New data from Broadridge, which explored asset allocation preferences across generations in the US, reveals that over one-third of all households held ETFs, up 7 per cent from 2017, as a low interest environment continues and investors look for creative ways to outperform the market.
The firm writes that this ongoing study is based on an analysis of a large sample of its dataset of 10s of millions of US retail investor households.
Additional key findings for EOY 2020 include the fact that over half (53 per cent) of HNW households hold ETFs, followed by Mass Affluent (41 per cent) and Mass Market (29 per cent), signalling a rise in ownership across all wealth tiers.
Andrew Guillette, Vice President of Distribution Insights at Broadridge, says: “I was not surprised by the growth of ETF holdings among investors overall as passive investments have for years been eroding share from the larger mutual funds marketplace.

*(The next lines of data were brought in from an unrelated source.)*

Lattice="0 0 9.9696 8.6664 5.0036 0 0 10.0071 0" pbc="T T T"
Zn 5.783 6.605 0.14
Zn 0.068 6.662 0.147
Zn 2.893 11.664 0.256
O 5.272 8.193 1.121
O 7.087 11.361 1.109
O 2.926 3.315 1.322
O 1.41 5.788 1.318
O 4.299 5.811 1.27
O 7.23 5.903 1.316
O 8.665 13.367 1.288
O 0.184 3.194 1.445
O 1.487 10.786 1.402
O 5.752 3.397 1.458
O 2.819 8.342 1.455
O 4.353 10.826 1.513
W 4.144 4.293 2.47
W 7.417 4.34 2.464
W 2.857 6.418 2.475
W 4.632 9.121 2.493
W 1.261 9.232 2.48
O 6.5 9.602 2.469
W 5.967 11.46 2.486
W 1.605 4.25 2.554
W 8.622 6.573 2.573
O 1.496 2.456 3.594
O 4.543 2.679 3.595
O 5.831 4.912 3.614
O 1.533 7.525 3.622
O 4.288 7.555 3.628
O 2.845 9.737 3.588
O 7.17 12.54 3.612
O 0.225 4.82 3.785
O 7.448 7.364 3.781
O 2.933 5.018 3.94
O 0.089 9.996 3.919
O 5.094 10.409 3.962
Zn 3.124 11.539 4.386
Zn 0.049 6.567 4.475
Zn 5.832 6.642 4.499
Zn 8.635 8.373 5.118
Zn 5.77 3.34 5.156
Zn 2.881 8.339 5.162
O 0.02 1.689 6.313
O 1.44 4.138 6.326
O 4.339 4.148 6.306
O 7.241 4.187 6.264
O 2.884 6.65 6.277
O 1.468 9.179 6.308
O 4.326 9.167 6.314
O 7.196 9.182 6.288
O 5.78 11.68 6.309
O 0.003 6.673 6.427
O 5.777 6.667 6.435
O 2.912 11.66 6.411
W 1.275 0.74 7.483
W 2.891 3.528 7.486
W 1.632 5.715 7.473
W 4.147 5.719 7.472
W 7.423 5.734 7.472
W 0.006 8.559 7.465
W 5.778 8.551 7.486
W 4.521 10.734 7.49
W 7.041 10.734 7.484
O 1.551 2.435 8.63
O -0.001 5.106 8.62
O 5.786 5.101 8.612
O 1.353 7.447 8.617
O 4.405 7.435 8.558
O 7.124 7.447 8.62
O 4.24 12.435 8.644
O 7.32 12.479 8.551
O 2.9 10.128 8.654
O 2.889 4.998 8.911
O 0.003 10.008 8.911
O 5.784 10.005 8.924
Zn 2.929 8.328 9.475
Zn 8.656 8.339 9.529
Zn 5.808 13.302 9.479

O in place of one W atom (O49W17Zn12, charge -3, atomic moments summing to 0.9 μB), loosely relaxed in r2SCAN:
78
Lattice="0 0 9.9696 8.6664 5.0036 0 0 10.0071 0" pbc="T T T"
Zn 0.034 6.641 0.203
Zn 5.82 6.652 0.203
Zn 2.867 1.679 0.259
O 5.296 8.285 1.087
O 7.02 11.296 1.082
O 2.939 3.345 1.303
O 1.409 5.791 1.326
O 4.301 5.851 1.256
O 7.245 5.887 1.326
O 1.457 10.789 1.297
O 8.638 13.359 1.257
O 5.753 3.425 1.44
O 2.805 8.316 1.441
O 0.209 3.215 1.454
O 4.285 10.864 1.477
W 4.164 4.325 2.463
W 7.41 4.307 2.49
W 2.86 6.438 2.49
W 1.226 9.241 2.463
W 4.602 9.187 2.468
W 5.893 11.435 2.469
W 0.022 1.47 2.556
W 1.623 4.248 2.556
O 6.523 9.583 2.68
O 1.542 2.442 3.594
O 4.532 2.719 3.579
O 5.814 4.933 3.633
O 1.521 7.506 3.636
O 4.277 7.552 3.637
O 2.799 9.723 3.578
O 7.153 12.531 3.638
O 0.278 4.831 3.811
O 7.504 7.347 3.808
O 2.957 5.023 3.946
O 0.018 9.937 3.946
O 4.98 10.466 4.022
Zn 3.149 11.522 4.371
Zn 0.006 6.578 4.451
Zn 5.859 6.707 4.452
Zn 5.786 3.344 5.11
Zn 2.883 8.326 5.11
Zn 8.639 8.35 5.068
O 0.031 1.685 6.325
O 1.442 4.132 6.327
O 4.35 4.144 6.304
O 2.888 6.649 6.28
O 1.474 9.169 6.305
O 4.328 9.157 6.311
O 7.212 9.176 6.285
O 5.787 11.684 6.31
O 7.24 14.186 6.278
O 0.01 6.666 6.434
O 5.785 6.662 6.435
O 2.914 11.658 6.419
W 2.899 3.528 7.482
W 1.641 5.711 7.476
W 4.154 5.714 7.472
W 7.429 5.728 7.475
W 5.786 8.546 7.479
W 0.016 8.552 7.47
W 1.281 10.734 7.484
W 4.527 10.728 7.481
W 7.044 10.727 7.479
O 4.411 7.434 8.548
O 7.32 12.474 8.545
O 1.559 2.433 8.622
O 0.003 5.102 8.62
O 5.792 5.108 8.613
O 1.358 7.438 8.615
O 7.137 7.45 8.621
O 2.911 10.109 8.629
O 4.253 12.436 8.63
O 2.897 4.993 8.913
O 0.011 10 8.912
O 5.784 10 8.914
Zn 2.943 8.32 9.493
Zn 5.821 13.3 9.494
Zn 8.662 8.34 9.568

Zn in place of one O atom (O47W18Zn13, charge +2), loosely relaxed in r2SCAN:
78
Lattice="0 0 9.9696 8.6664 5.0036 0 0 10.0071 0" pbc="T T T"
Zn 2.87 1.657 0.197
Zn 0 6.696 0.197
Zn 5.8 6.659 0.198
O 2.879 3.329 1.311
O 4.346 5.832 1.313
O 7.26 5.816 1.346
O 1.442 5.851 1.314
O 5.789 8.33 1.315
O 0.001 8.379 1.348
O 4.323 10.836 1.311
O 7.223 10.853 1.312
O 1.414 0.816 1.353
O 0.001 3.332 1.434
O 5.78 3.337 1.433
O 2.886 8.341 1.434
W 0 1.489 2.535
W 1.63 4.285 2.485
W 4.141 4.272 2.484
W 7.376 4.258 2.535
W 2.896 6.452 2.485
W 1.289 9.263 2.535
W 4.526 9.277 2.485
W 7.036 9.289 2.485
W 5.77 11.457 2.485
O 4.436 2.561 3.626
O 0 4.886 3.626
O 5.781 4.881 3.649
O 4.231 7.564 3.625
O 7.116 12.572 3.649
O 1.336 2.564 3.65
O 1.551 7.57 3.653
O 7.332 7.565 3.652
O 2.889 9.882 3.651
O 2.889 5.003 3.922
O 5.778 10.007 3.921
Zn 2.917 1.684 4.477
Zn 0 6.638 4.478
Zn 5.749 6.689 4.478
Zn 0.002 0 4.821
Zn 5.713 3.299 5.168
Zn 0 3.411 5.168
Zn 2.954 8.302 5.168
O 0 1.59 6.188
O 7.287 4.208 6.191
O 1.377 9.213 6.186
O 1.441 4.169 6.311
O 4.335 4.167 6.309
O 2.89 6.675 6.311
O 4.331 9.17 6.311
O 7.225 9.173 6.31
O 5.777 11.678 6.31
O 2.88 1.663 6.435
O 0 6.683 6.436
O 5.787 6.666 6.437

“For reference, as of 3Q 2021 ETFs now account for 24 per cent (or USD6.3 trillion in assets) of the US mutual funds and ETF marketplace. But, they play an outsized role collecting flows, accounting for five-times that of the larger active mutual fund marketplace over the last 12 months.

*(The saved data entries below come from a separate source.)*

O 0.504 5.069 7.409
O 6.242 6.45 7.423
O 9.269 3.171 7.492
O 0.287 7.834 7.495
O 9.679 10.195 7.687
O 6.409 2.52 7.783
O 8.171 8.088 7.845
O 3.454 4.271 7.894
O 6.099 10.469 8.034
Si 9.619 8.668 8.245
Si 9.75 4.507 8.277
O 4.032 7.667 8.28
O 8.523 5.543 8.403
Si 7.463 6.754 8.416
O 2.544 9.824 8.405
O 1.899 2.347 8.684
Si 6.594 1.3 8.845
Si 3.432 3.007 8.98
Si 3.064 8.531 9.224
O 4.627 2.018 9.318
O 10.412 4.028 9.679
O 1.86 7.568 9.673
O 9.885 8.534 9.836
O 6.967 6.9 9.937
Si 1.185 3.066 9.966
O 7.413 1.16 10.142
O 2.72 3.693 10.426
O 3.678 9.13 10.614
Si 0.679 8.005 10.684
O 0.894 2.269 11.313
Si 7.05 6.323 11.491
O 0.362 6.668 11.491
O 5.923 5.135 11.601
O 1.22 9.257 11.576
O 8.502 5.552 11.74
Ba 6.106 9.699 11.76
Si 2.764 9.672 11.914
O 3.015 0.78 12.006
Ti 2.695 2.542 12.201
Si 9.816 6.044 12.55
O 6.861 7.522 12.467
O 4.352 3.229 12.567
Ba 9.087 1.989 12.71
Si 5.421 4.385 12.944
O 3.374 9.059 13.22
O 10.448 4.734 13.295
O 7.779 0.022 13.564
O 9.55 7.231 13.611
O 1.822 3.026 13.726
O 6.737 3.706 13.653
O 4.826 5.431 14.033
Si 1.107 4.346 14.415
O 5.516 9.602 14.405
O 2.128 5.604 14.57
Si 7.018 9.905 14.824
Si 7.403 3.959 15.14
O 9.997 0.63 15.161
O 8.46 2.746 15.218
O 8.067 5.438 15.22
Ti 8.729 7.138 15.202
Hf 3.662 9.34 15.223
O 1.879 8.445 15.307
Ti 3.72 5.593 15.442
O 7.568 8.467 15.425
O 2.216 0.47 15.582
O 3.605 3.735 15.771
O 0.492 3.943 15.829
O 4.408 7.4 15.944
O 4.551 0.726 16.113
Hf 0.66 9.693 16.099
O 7.106 0.425 16.154
Ti 3.212 2.011 16.234
Ti 8.833 1.237 16.326
O 6.354 3.829 16.341
O 10.049 7.764 16.322
O 9.339 10.113 17.436
O 1.939 2.321 17.55
O 4.215 5.598 17.655
O 1.616 5.706 17.703
O 4.052 9.29 17.679
O 9.448 2.409 17.757
Hf 0.49 3.893 17.837
Hf 5.255 7.516 17.83
Hf 5.51 0.353 17.884
O 4.525 2.313 17.95
O 9.593 5.525 17.86
O 1.268 9.084 17.925
Hf 5.594 4.127 18.118
Hf 0.37 7.225 18.113
O 6.669 6.094 18.33
O 6.605 9.03 18.315
O 7.26 1.009 18.835
Hf 8.425 9.626 19.085
O 7.225 3.741 19.246
Hf 8.306 5.526 19.325
Hf 2.919 5.674 19.335
Hf 2.76 9.289 19.345
Hf 2.971 2.169 19.377
Ti 8.56 2.249 19.435
O 1.825 3.924 19.491
O 9.287 7.622 19.489
O 1.929 0.537 19.638
O 4.338 7.454 19.646
O 4.481 0.441 19.718
O 1.753 7.387 19.671
O 9.662 3.914 19.806
O 4.386 4.117 19.828
O 9.52 0.654 19.876
O 3.218 2.283 21.431
O 8.468 2.285 21.436
O 3.209 5.769 21.434
O 8.459 5.769 21.436
O 3.216 9.273 21.433
O 8.468 9.273 21.434
O 0.492 2.275 21.626
O 5.743 2.278 21.629
O 0.486 5.771 21.631
O 5.735 5.777 21.635
O 0.492 9.269 21.623
O 5.738 9.274 21.63
Hf 4.628 0.527 21.918
Hf 9.879 0.521 21.916
Hf 4.622 4.025 21.921
Hf 9.869 4.021 21.922
Hf 4.622 7.524 21.922
Hf 9.874 7.52 21.919
Hf 1.959 2.274 23.014
Hf 7.21 2.277 23.019
Hf 1.954 5.769 23.018
Hf 7.206 5.774 23.022
Hf 1.958 9.27 23.014
Hf 7.208 9.274 23.016
O 0.811 0.52 23.441
O 3.25 0.526 23.383
O 6.062 0.525 23.444
O 8.502 0.526 23.383
O 0.804 4.021 23.448
O 3.246 4.023 23.392
O 8.496 4.025 23.397
O 0.807 7.522 23.446
O 3.246 7.522 23.389
O 8.498 7.522 23.387
O 6.055 4.025 23.45
O 6.057 7.529 23.451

“Key drivers of ETF’s appeal include intraday trading, low-cost and tax- efficiency. These benefits, along with a wide array of thematic investing opportunities, make them popular portfolio building blocks for model portfolios, which is a key segment driving US investment sales.
“However, it was interesting to quantify ETF holdings as a percentage of assets by generation. We found that Millennials (born 1981 – 1996) had at 17 per cent the highest percentage of their total investment assets in ETFs compared to older generations (15 per cent Gen-X, 16 per cent Boomer, 14 per cent Silent). So, Millennials were the most reliant on ETFs and the least reliant on mutual funds. This suggests an informed younger generation who are adhering to the tenets of passive investing.”

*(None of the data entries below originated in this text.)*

Si 1.125 6.266 8.969
Si -5.481 10.538 9.044
Si -2.189 2.101 9.584
Si -6.55 8.411 9.584
Si -2.189 8.411 9.584
Cr -3.273 4.21 10.317
Cr 1.088 4.21 10.317
Cr -5.445 6.309 10.299
Cr -1.084 6.309 10.299
Cr 3.277 6.309 10.299
Cr -3.273 10.52 10.317
Si -0.005 2.105 10.894
Si -4.366 8.415 10.894
Si -0.005 8.415 10.894
Si -5.443 4.206 11.54
Si -1.082 4.206 11.54
Si -7.638 6.316 11.518
Si -3.277 6.316 11.518
Si 1.084 6.316 11.518
Si -5.443 10.516 11.54
Cr -2.18 2.103 12.168
Cr -6.541 8.414 12.168
Cr -2.18 8.414 12.168
Si -3.274 4.207 12.796
Si 1.087 4.207 12.796
Si -5.448 6.31 12.796
Si -1.087 6.31 12.796
Si 3.274 6.31 12.796
Si -3.274 10.517 12.796
Si 0 2.103 13.423
Si -4.361 8.414 13.423
Si 0 8.414 13.423
Cr -5.451 4.207 14.056
Cr -1.09 4.207 14.056
Cr -7.631 6.31 14.056
Cr -3.271 6.31 14.056
Cr 1.09 6.31 14.056
Cr -5.451 10.517 14.056
Si -2.18 2.103 14.689
Si -6.541 8.414 14.689
Si -2.18 8.414 14.689
Si -3.267 4.207 15.317
Si 1.093 4.207 15.317
Si -5.454 6.31 15.317
Si -1.093 6.31 15.317
Si 3.267 6.31 15.317
Si -3.267 10.517 15.317
Cr 0 2.103 15.945
Cr -4.361 8.414 15.945
Cr 0 8.414 15.945
Si -5.454 4.207 16.572
Si -1.093 4.207 16.572
Si -7.628 6.31 16.572
Si -3.267 6.31 16.572
Si 1.093 6.31 16.572
Si -5.454 10.517 16.572
Si -2.18 2.103 17.2
Si -6.541 8.414 17.2
Si -2.18 8.414 17.2
Cr -3.271 4.207 17.833
Cr 1.09 4.207 17.833
Cr -5.451 6.31 17.833
Cr -1.09 6.31 17.833
Cr 3.271 6.31 17.833
Cr -3.271 10.517 17.833
Si 0 2.103 18.466
Si -4.361 8.414 18.466
Si 0 8.414 18.466
Si -5.448 4.207 19.094
Si -1.087 4.207 19.094
Si -7.635 6.31 19.094
Si -3.274 6.31 19.094
Si 1.087 6.31 19.094
Si -5.448 10.517 19.094
Cr -2.18 2.103 19.721
Cr -6.541 8.414 19.721
Cr -2.18 8.414 19.721
Si -3.274 4.207 20.349
Si 1.087 4.207 20.349
Si -5.448 6.31 20.349
Si -1.087 6.31 20.349
Si 3.274 6.31 20.349
Si -3.274 10.517 20.349
Si 0 2.103 20.976
Si -4.361 8.414 20.976
Si 0 8.414 20.976
Cr -5.451 4.207 21.609
Cr -1.09 4.207 21.609
Cr -7.631 6.31 21.609
Cr -3.271 6.31 21.609
Cr 1.09 6.31 21.609
Cr -5.451 10.517 21.609
Si -2.18 2.103 22.242
Si -6.541 8.414 22.242
Si -2.18 8.414 22.242
Si -3.267 4.207 22.87
Si 1.093 4.207 22.87
Si -5.454 6.31 22.87
Si -1.093 6.31 22.87
Si 3.267 6.31 22.87
Si -3.267 10.517 22.87
Cr 0 2.102 23.488
Cr -4.36 8.42 23.493
Cr 0 8.413 23.491
Si -5.455 4.196 24.122
Si -1.096 4.194 24.115
Si -7.63 6.306 24.132
Si -3.265 6.318 24.116
Si 1.09 6.303 24.139
Si -5.455 10.508 24.136
Si -2.192 2.089 24.759
Si -6.536 8.408 24.766
Si -2.177 8.412 24.779
Cr -5.452 6.31 25.347
Cr -3.274 4.205 25.361
Cr 1.094 4.194 25.39
Cr -1.092 6.294 25.367
Cr 3.272 6.277 25.376
Cr -3.269 10.514 25.394
Si -0.008 2.086 25.992
Si -4.358 8.406 26.061
Si -0.003 8.402 26.085
Si -5.459 4.225 26.645
Si -1.088 4.193 26.621
Si -3.285 6.282 26.62
Si -7.688 6.277 26.656
Si 1.029 6.279 26.666
Si -5.44 10.492 26.707
Cr -2.196 2.045 27.187
Cr -6.556 8.37 27.249
Cr -2.201 8.387 27.23
Si -3.28 4.11 27.939
Si -5.52 6.339 27.88
Si -1.191 6.223 28.015
Si 3.165 6.258 27.982
Si 1.064 4.176 28.08
Si -3.233 10.506 28.125
Si -0.066 2.058 28.473
Si -4.314 8.386 28.646
Si -0.136 8.423 28.69
Cr -1.214 4.062 28.973
Cr -5.378 4.384 29.027
Cr -5.503 10.49 29.159
Ge -3.385 4.229 30.701
Ge -6.337 6.14 30.793
Ge -3.804 6.935 30.773
Ge 1.202 7.885 30.826
Ge -0.531 2.244 30.898
Ge 1.715 5.26 30.897
Ge -6.679 8.926 30.871
Ge -4.485 12.125 30.874
Ge -0.814 4.903 31.099
Ge -1.32 7.399 31.078
Ge -4.227 9.547 31.137
Ge -1.724 9.877 31.113
Zr 2.765 6.864 33.108
Zr -5.266 7.862 33.14
Zr 0.579 3.678 33.198
Zr -2.35 5.795 33.23
Zr -0.157 8.914 33.236
Zr -3.075 11.066 33.271
Ge -1.973 3.161 33.91
Ge -4.887 5.246 33.898
Ge 0.223 6.312 33.925
Ge -7.795 7.37 33.914
Ge -2.723 8.401 33.92
Ge -5.616 10.525 33.889
Ge -0.525 2.108 35.691
Ge -3.433 4.212 35.691
Ge 1.655 5.263 35.691
Ge -6.34 6.315 35.691
Ge -1.252 7.367 35.691
Ge -4.159 9.47 35.691
Zr -0.888 4.737 36.458
Zr -3.795 6.84 36.458
Zr 1.292 7.892 36.458
Zr -6.702 8.944 36.458
Zr -1.615 9.995 36.458
Zr -4.522 12.099 36.458
Ge -1.978 3.158 38.64
Ge -4.885 5.262 38.64
Ge 0.202 6.313 38.64
Ge -7.792 7.365 38.64
Ge -2.705 8.417 38.64
Ge -5.612 10.52 38.64
Ge 0.565 3.682 38.679
Ge -2.342 5.786 38.679
Ge 2.745 6.837 38.679
Ge -5.25 7.889 38.679
Ge -0.162 8.941 38.679
Ge -3.069 11.044 38.679
Zr -0.529 2.105 40.831
Zr -3.436 4.208 40.831
Zr 1.651 5.26 40.831
Zr -6.343 6.312 40.831
Zr -1.256 7.363 40.831
Zr -4.163 9.467 40.831
Ge -0.892 4.734 41.674
Ge -3.799 6.838 41.674
Ge 1.288 7.89 41.674
Ge -6.706 8.941 41.674
Ge -1.619 9.993 41.674
Ge -4.526 12.096 41.674
Zr -1.982 3.156 43.692
Zr -4.889 5.259 43.692
Zr 0.199 6.311 43.692
Zr -7.796 7.363 43.692
Zr -2.708 8.415 43.692
Zr -5.616 10.518 43.692
Ge 0.563 3.68 43.778
Ge -2.345 5.783 43.778
Ge 2.743 6.835 43.778
Ge -5.252 7.886 43.778
Ge -0.164 8.938 43.778
Ge -3.071 11.041 43.778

Broadridge writes that most investors (56 per cent) only own one product type – however, 16 per cent hold a mix of mutual funds, ETFs and equities, emphasising the need for a mixed portfolio and lower cost options across investments.
Largest ETF product ownership by channel is in the RIA channel (54 per cent) followed by Wirehouse (48 per cent), Online (48 per cent) and Broker-Dealer (33 per cent). All channels grew in ETF ownership; however, the biggest bump from 2017-2020 was in the Wirehouse channel – an increase of 11 per cent (up from 37 per cent in 2017 to 48 per cent in 2020).
Across regions, ETF ownership grew significantly from 2017-2020 – showing the growth of ETFs among investors is nationwide, the firm writes. The largest regional increase for ETFs from 2017-2020 was in the Midwest (9 per cent increase to 38 per cent in 2020), followed by the South (8 per cent increase to 37 per cent in 2020), West (7 per cent increase to 38 per cent in 2020) and Northeast (5 per cent increase to 36 per cent in 2020), respectively.
A view of individual investors sees ownership of both ETF and equity products growing across generations from 2017-2020 – For ETFs, Millennial product ownership grew from 24 per cent to 31 per cent; Gen-X grew from 26 per cent to 35 per cent; Boomers grew from 31 per cent to 40 per cent and the Silent Generation grew from 30 per cent to 38 per cent.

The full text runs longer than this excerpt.